Proprietary (Commercial) means that the database is owned and licensed by a company. Users must pay for usage, support, or advanced features. The source code is closed.
| Factor | Open-Source | Proprietary |
|---|---|---|
| Cost | Free | License / subscription required |
| Support | Community + paid managed options | Dedicated vendor support |
| Extensibility | Highly customizable, plugins | Controlled extensions |
| Analytics Integration | Easy with Python, R, and BI tools | Deep integration with Microsoft / Oracle stack |
| Use in Education | ✅ Ideal (lightweight, free) | ❌ Usually expensive to license |
🧪 Open-Source Software Characteristics¶
✅ Advantages:
- (Usually) Free to use and deploy.
- Huge community support.
- Transparency (you can inspect the engine).
- Runs on many platforms (Linux, macOS, Windows).
❌ Disadvantages:
- May require more in-house expertise.
- Enterprise-level features (HA, clustering, GUI tools) might need extra setup or third-party add-ons.
- Limited vendor-backed support unless you buy managed versions (e.g., AWS RDS PostgreSQL).
📚 Proprietary Software Characteristics¶
✅ Advantages:
- Professional vendor support and SLAs.
- Integrated ecosystems (GUI tools, ETL suites, BI connectors).
- Enterprise-grade reliability, clustering, and security.

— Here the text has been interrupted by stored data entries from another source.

Calculated properties

| crystal | space group | theory | remark | magnetic moment [Bohr magnetons per atom] |
|---|---|---|---|---|
| tetragonal strontium titanium oxide | - | HSE | - | 0.00 |
| BaHf2N3 | P-3m1 | r²SCAN | - | 0.00 |
| BiMo2O7(O3) | P21/m | r2SCAN+rVV10 | the magnetic order is undecided | 0.08 |
| BaNiP2O7 | P-1 | r2SCAN+U | - | 0.00 |
| InSe8Ta4 | R3m | r²SCAN | the magnetic order is undecided | 0.08 |
| ClCrO4Sc | C2/m | r²SCAN | - | 0.00 |
| Hf2In2N | P-3m1 | r2SCAN+rVV10 | - | 0.00 |
| CuInO4Sr2 | P2_1/c | r²SCAN | - | 0.00 |
| C5ScV5 | P2/m | r²SCAN | - | 0.00 |
| Cu18Ga7HfIn9MnO36 | P3m1 | r²SCAN | the magnetic order is undecided | 0.07 |
| NaNi8Si2Sr5Zn2 | P-3m1 | r2SCAN+rVV10 | - | 0.00 |
| CsLiO | Pnma | HSE | - | 0.00 |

- Easier compliance management (SOX, HIPAA, etc.).
❌ Disadvantages:
- Licensing cost can be high.
- Vendor lock-in (hard to migrate away).
- Custom extensions may not follow ANSI SQL strictly.
✅ Key Concepts¶
🗄️ Databases¶
A database is a structured collection of tables that store related data. A database management system (DBMS) is software that allows you to create, manage, and interact with databases.
🧷 Tables (Relations)¶
A table is a collection of related data organized in rows and columns. Each table has a name and consists of:
- Rows (Records): Each row represents a single entry or record in the table.
- Columns (Fields): Each column represents a specific attribute or field of the data.
🧾 Schemas¶
A schema defines the structure of a table, including the names and data types of its columns. It acts as a blueprint for how data is organized within the table.
🔒 Constraints¶
Constraints are rules applied to table columns to enforce data integrity. Common constraints include:
| Type | Purpose |
|---|---|
PRIMARY KEY | Ensures uniqueness of each row. |
FOREIGN KEY | Maintains valid relationships between tables. |
NOT NULL | Prevents missing values. |
UNIQUE | Prevents duplicates in a column. |
CHECK | Enforces valid ranges or conditions (e.g., amount > 0). |
📇 Indexes¶
An index is a special data structure that improves the speed of data retrieval operations on a table. It works like an index in a book, allowing the database to quickly locate rows based on the values in indexed columns.
🔄 Transactions¶
A transaction is a sequence of one or more SQL operations that are treated as a single unit of work. The single unit must either be fully completed or fully rolled back to maintain data integrity. Transactions follow the ACID properties:
🖼️ Views¶
A view is a virtual table that is based on the result set of a SQL query. It allows you to simplify complex queries, encapsulate business logic, and provide a layer of abstraction over the underlying tables. Views do not store data themselves; they dynamically retrieve data from the base tables when queried.